Approximate nearest-neighbor (ANN) vector search has become a core systems 
primitive for semantic search, recommendation, and retrieval-augmented 
generation, yet current service interfaces typically return only a top-k list 
rather than auditable evidence of how that list was produced. This survey 
studies audit-on-demand correctness: after a disputed query result, can a 
service prove that the returned ranking is exactly the output of a publicly 
specified ANN workflow executed on a committed snapshot, while keeping the 
underlying corpus and index state private? We focus on the regime most 
relevant to dense retrieval over proprietary data: ANN execution is 
outsourced, disputes are occasional rather than continuous, and both public 
verifiability and limited disclosure matter.

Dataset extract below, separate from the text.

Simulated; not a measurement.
{"formula": "YTaO4", "space_group": "I4_1/a", "property": "point defect", "of": {"defect": "N on O's site"}, "method": {"name": "r²SCAN supercell at one k-point, searched from several starting structures in PBEsol, corrected for its size, and set against HSE06's band edges", "program": "VASP 6.6.1, with our DFT code for the band edges and the permittivity, and pydefect 0.10.1 for the correction", "known_error": "Twenty-four acceptors' levels were 0.26 eV from measured ones on average, and mostly too deep; formation energies were 0.5 eV off for Schottky and Frenkel pairs, nearly all in halides, and a like calculation of neutral oxygen vacancies was 0.8 eV off."}, "notes": ["Charges from +3 to −1 were calculated, in a supercell of 60 atoms whose images lie 9.9 Å apart. There, at one mean-value k-point, away from Γ, VASP relaxed 18 defect structures with PBEsol, and then, with r²SCAN, the best at each charge that the defect held. A relaxation stops, often at its first step in the second functional, once it is predicted to gain under 4 meV more in the first or 8 meV in the second, and that gain is counted. One that runs out of steps may have up to 50 meV left. The size correction (after Kumagai and Oba) uses a static permittivity of 15 to 21 by axis.", "No charge more positive than +3 was calculated, though it may reach one, so a level may be missing, and the formation energy too high. Only the nearest neighbours are listed, so longer bonds may be left out. In such a compound of Ta, HSE06's gap may be too wide as well as too narrow, and the levels' depths err with it. The edges' error also passes into the formation energies of charged states, and of those with a shallow or localised carrier.", "The remaining notes are on the crystal's structure and ground state.", "In a wide-gap oxide of Ti, V, Nb, Ta, Mo or W, the gap in r²SCAN is typically 0 to 15% below the measured edge of absorption, by our tests."], "caution": "Some of these results are doubtful; see the notes after them.", "values": {"host_band_gap_eV": 6.06, "stable_charges": [3, 2, 0, -1], "further_charges_may_be_stable": true, "transition_levels": [{"charges": "+3/+2", "above_valence_band_eV": 1.12, "below_conduction_band_eV": 4.93}, {"charges": "+2/0", "above_valence_band_eV": 1.89, "below_conduction_band_eV": 4.16}, {"charges": "0/-1", "above_valence_band_eV": 1.92, "below_conduction_band_eV": 4.14}], "formation_energy_with_fermi_level_at_valence_band_top_eV": {"+3": -2.46, "+2": -1.34, "+1": 0.64, "0": 2.44, "-1": 4.36}, "formation_energy_with_fermi_level_in_mid_gap_eV": 1.33, "growth_for_these_energies": {"favours_the_defect": "most", "chemical_potentials_from_elements_at_0_K_eV": {"N": -1.03, "O": -3.92}, "in_equilibrium_with": ["N₂ gas at 1000 K and 1 bar", "solid Y₃TaO₇ from the Materials Project", "solid TaN from the Materials Project"]}, "unpaired_electrons": {"+3": 0, "+2": 1, "0": 1, "-1": 0}, "capture_of_a_carrier": {"charge_before": 0, "captures": "electron", "zero_phonon_line_eV": 4.14, "relaxation_energy_eV": 1.34, "mean_phonon_energy_meV": 51, "huang_rhys_factor": 26.3, "classical_barrier_to_nonradiative_capture_eV": 1.45, "emission_peak_if_radiative_eV": 2.79, "emission_width_at_300_K_eV": 0.71}}, "structure": {"origin_choice": 2, "cell": {"a": 5.198, "c": 10.96}, "sites": [["Y", "4a", 0, 0.25, 0.125], ["Ta", "4b", 0, 0.25, 0.625], ["O", "16f", 0.1793, 0.0015, 0.7156]], "relaxed_in": "r²SCAN", "starting_structure": "a guess, made by putting other elements into another crystal's structure, and relaxing or resizing it with learned potentials"}, "ground_state": {"method": "r²SCAN", "program": "our DFT code", "energy_above_hull_meV_per_atom": 15, "magnetic_order": "none"}, "notes_on_the_results": {"notes": ["Aligned by the mean electrostatic potential, HSE06's valence-band top lies 0.71 eV below r²SCAN's, and its conduction-band bottom 0.40 eV above r²SCAN's, whose gap is 4.94 eV with the supercell's settings. These values leave out spin–orbit coupling, which narrows the ground state's gap by 0.02 eV. Unless it is said below, a deep level stays put while those edges move, so its depth changes by that edge's shift.", "The level (+2/0) takes more than one electron at once, but there the charge +1 lies 0.09 eV higher, so near that a negative U isn't shown.", "At a charge of −1, it has 2 Ta at 1.90 to 2.26 Å and 2 Y at 2.35 to 2.38 Å, where O had 1 Ta at 1.88 Å and 2 Y at 2.34 to 2.37 Å, and lies 0.3 Å off the site. At a charge of 0, with one unpaired electron and 65% of the atoms' spin on one N, it has 1 Ta at 1.95 Å and 2 Y at 2.39 Å, where O had 1 Ta at 1.88 Å and 2 Y at 2.34 to 2.37 Å. At a charge of +2, with one unpaired electron and 66% of the atoms' spin on one N, it has 1 O at 1.39 Å and 1 Y at 2.34 Å, where O had 1 Ta at 1.88 Å and 2 Y at 2.34 to 2.37 Å (of which 1 Y is now 3.47 Å away and 1 Ta is now 2.10 Å away), and lies 1.1 Å off the site. At a charge of +3, it has 1 O at 1.28 Å and 1 Y at 2.46 Å, where O had 1 Ta at 1.88 Å and 2 Y at 2.34 to 2.37 Å (of which 1 Y is now 3.66 Å away and 1 Ta is now 2.12 Å away), and lies 1.3 Å off the site.", "At a charge of +1 it or the atoms near it can rearrange, but the best such structure that was found misses being stable by 0.09 eV where it comes nearest: it has 1 O at 1.49 Å, 1 Ta at 2.00 Å and 2 Y at 2.41 Å, where O had 1 Ta at 1.88 Å and 2 Y at 2.34 to 2.37 Å, and lies 0.3 Å off the site, and one O atom has moved 1.0 Å towards the defect's site.", "At a charge of 0 the defect can capture an electron from the conduction-band bottom, which frees 4.14 eV. The atoms then move, by 4.6 amu^½ Å in mass-weighted distance, and give 1.34 eV to phonons, so the emission peaks at 2.79 eV. Of that relaxation, 0.41 eV is the correction for the cell's size, mostly for the ions' polarisation beyond it. The motion and its forces are only those within the cell. By the forces that set off that motion, the phonons' mean energy is 51 meV, and so the Huang–Rhys factor is 26. That makes the band 0.62 eV wide at half its height in the cold, and 0.71 eV at 300 K. The two states' parabolas cross 1.5 eV up, which is the classical barrier to capture without light. Any error in HSE06's gap passes into these energies. Stiff modes rule the phonons' mean energy, so the Huang–Rhys factor is a lower bound. The electron is taken from its band's edge, though by this method it first traps itself in this crystal, by 0.72 eV, which would lower the zero-phonon line by as much. In our tests in GaN, this method's emission peaks were 0.15 to 0.9 eV too low.", "N₂ and O₂ are taken as no richer than at 1000 K and 1 bar, and all else is at 0 K. With the Fermi level less than 0.82 eV above the valence-band top, or less than 1.70 eV below the conduction-band bottom, its energy is below zero, so it would form until it had pushed the Fermi level back.", "The remaining notes are on the crystal's structure and ground state.", "The crystal lies 15 meV per atom above another structure of this formula, a measured one (COD 1535553) in space group P2/c."]}, "run_times": {"this_property": ["Our DFT code, r²SCAN single point (12 atoms, 75 k-points): 7 s on 4 vCPUs (Intel Xeon).", "Our DFT code, HSE06 single point with band energies (12 atoms, 32 k-points, bands at 4 k-points): 28 s on 16 vCPUs (Intel Xeon).", "Our DFT code, r²SCAN single point with band energies (12 atoms, 128 k-points, bands at 4 k-points): 9 s on 4 vCPUs (Intel Xeon).", "Our DFT code, r²SCAN DFPT Γ-point phonons, permittivity and Born charges with their ground state (12 atoms, 75 k-points, further k-points of its own for the field's response): 15 s on 16 vCPUs (AMD EPYC).", "pydefect, finite-size charge corrections, 21 runs: 1 to 3 s each on 4 vCPUs, summing to 44 s.", "Its runs, timed or not, include those on the perfect crystal, and any on an element, but not those behind its hull of competing phases."]}}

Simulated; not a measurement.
{"formula": "InAlSb2", "space_group": "I-42d", "property": "point defect", "of": {"defect": "Sn on In's site"}, "method": {"name": "HSE06 supercell at one k-point, with the atoms held where r²SCAN+rVV10 left them after a search in PBEsol, and corrected for its size", "program": "VASP 6.6.1, with our DFT code for the band gap and the permittivities, and pydefect 0.10.1 for the correction", "known_error": "Twenty donors' levels were 0.13 eV from measured ones on average, but the eight deeper than 0.1 eV were 0.3 off and the worst 1.2."}, "notes": ["Charges from +1 to −1 were calculated, in a supercell of 48 atoms whose images lie 11.8 Å apart. There, at one mean-value k-point, away from Γ, VASP relaxed nine defect structures with PBEsol, and then, with r²SCAN+rVV10, the best at each charge that the defect held. A relaxation stops, often at its first step in the second functional, once it is predicted to gain under 4 meV more in the first or 8 meV in the second, and that gain is counted. One that runs out of steps may have up to 50 meV left. The size correction (after Kumagai and Oba) uses a static permittivity of 13.6 to 13.8 by axis.", "Only the nearest neighbours are listed, so longer bonds may be left out.", "The remaining notes are on the crystal's structure and ground state.", "Without spin–orbit coupling, a narrow gap in r²SCAN+rVV10 of a compound of Sb, Te, Hg or Tl can be too wide as well as too narrow.", "With spin–orbit coupling a gap in r²SCAN+rVV10 is usually too narrow, so it needn't be nearer the real one than the gap without."], "structure": {"cell": {"a": 6.335, "c": 12.634}, "sites": [["In", "4a", 0, 0, 0], ["Al", "4b", 0, 0, 0.5], ["Sb", "8d", 0.271, 0.25, 0.125]], "relaxed_in": "r²SCAN+rVV10", "starting_structure": "a calculated one from the Alexandria database"}, "values": {"host_band_gap_eV": 1.33, "stable_charges": [1, 0], "further_charges_may_be_stable": true, "transition_levels": [{"charges": "+1/0", "above_valence_band_eV": 1.26, "below_conduction_band_eV": 0.07}]}, "ground_state": {"method": "r²SCAN+rVV10", "program": "our DFT code", "energy_above_hull_meV_per_atom": 0, "magnetic_order": "none"}, "notes_on_the_results": {"notes": ["VASP then ran HSE06 on four of the defect's structures and on the perfect cell, with the atoms held. Those are the states that were stable in r²SCAN or might become so, and the hybrid hasn't tested any other charge. The valence-band top is the perfect cell's highest level, moved by r²SCAN's step from its k-point to the true top, and the gap of 1.3 eV is HSE06's by our DFT code. These values leave out spin–orbit coupling, which narrows the ground state's gap by 0.20 eV.", "As the Fermi level rises through the gap, the defect's charge goes from +1 to 0. (+1/0) lies 1.26 eV above the valence-band top and 0.07 eV below the conduction-band bottom. No negative state was found to be stable in the gap (but no starting structure put a second electron into the first one's distortion).", "Counting from the valence-band top, the study from r²SCAN+rVV10's energies, in the same gap, has (+1/0) at 1.04 eV. That study's energy at a charge of 0 isn't plain r²SCAN's, whose self-interaction tends to spread a carrier. The trapped electron's energy is taken from its orbital, as calculated in the same structure without that carrier. Not all of that study's levels are settled.", "At a charge of +1, it has 4 Sb at 2.83 Å, where In had 4 Sb at 2.82 Å. At a charge of 0, with one unpaired electron and 70% of the atoms' spin on one Sn and three Sb, it has 4 Sb at 2.90 Å, where In had 4 Sb at 2.82 Å."]}, "run_times": {"this_property": ["Our DFT code, r²SCAN single point, 2 runs (8 atoms): 6 s (36 k-points) and 11 s (147 k-points) on 4 vCPUs (AMD EPYC).", "Our DFT code, r²SCAN single point with band energies, 3 runs (8 atoms): from 6 s (36 k-points, bands at 7 k-points) to 11 s (36 k-points, bands at 39 k-points) on 4 vCPUs (AMD EPYC), summing to 26 s.", "Our DFT code, HSE06 single point with band energies (8 atoms, 75 k-points, bands at 2 k-points): 57 s on 16 vCPUs (AMD EPYC).", "Our DFT code, r²SCAN DFPT Γ-point phonons, permittivity and Born charges with their ground state (8 atoms, 5×5×5 k-mesh, further k-points of its own for the field's response): 41 s on 16 vCPUs (AMD EPYC).", "pydefect, finite-size charge corrections, 14 runs: 2 to 3 s each on 4 vCPUs (AMD EPYC), summing to 35 s.", "Its runs, timed or not, include those on the perfect crystal, and the semilocal search for the defect's structures."]}}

The survey makes four contributions. First, it formulates audit-on-demand 
correctness as a procedural guarantee: the object of certification is exact 
compliance with a published ANN semantics, not exact nearest-neighbor 
optimality in the raw corpus. Second, it organizes the design space through a 
taxonomy spanning authenticated data structures, replicated re-execution, 
trusted execution environments (TEEs), generic zero-knowledge (ZK) query 
systems, and specialized ZK proofs for vector search. Third, it distills the 
recurring proof-engineering patterns visible in current ZK approaches to ANN 
auditing, especially the proof-oriented IVF-PQ-style pipeline that presently 
offers the clearest end-to-end evidence, including fixed-shape semantics, 
snapshot commitments, order-statistic proofs, lookup-friendly scoring, and 
cost-aware parameter selection. Fourth, it analyzes V3DB as a case study of 
that specialized route and uses it to identify the main open problems for a 
thesis agenda: dynamic freshness, graph-based indices, private queries, hybrid 
trust architectures, and end-to-end accountable retrieval.


Date:                   Monday, 27 April 2026

Time:                   2:00pm - 4:00pm

Venue:                  Room 2126A
                        Lift 19

Committee Members:      Dr. Binhang Yuan (Supervisor)
                        Dr. Shuai Wang (Chairperson)
                        Prof. Ke Yi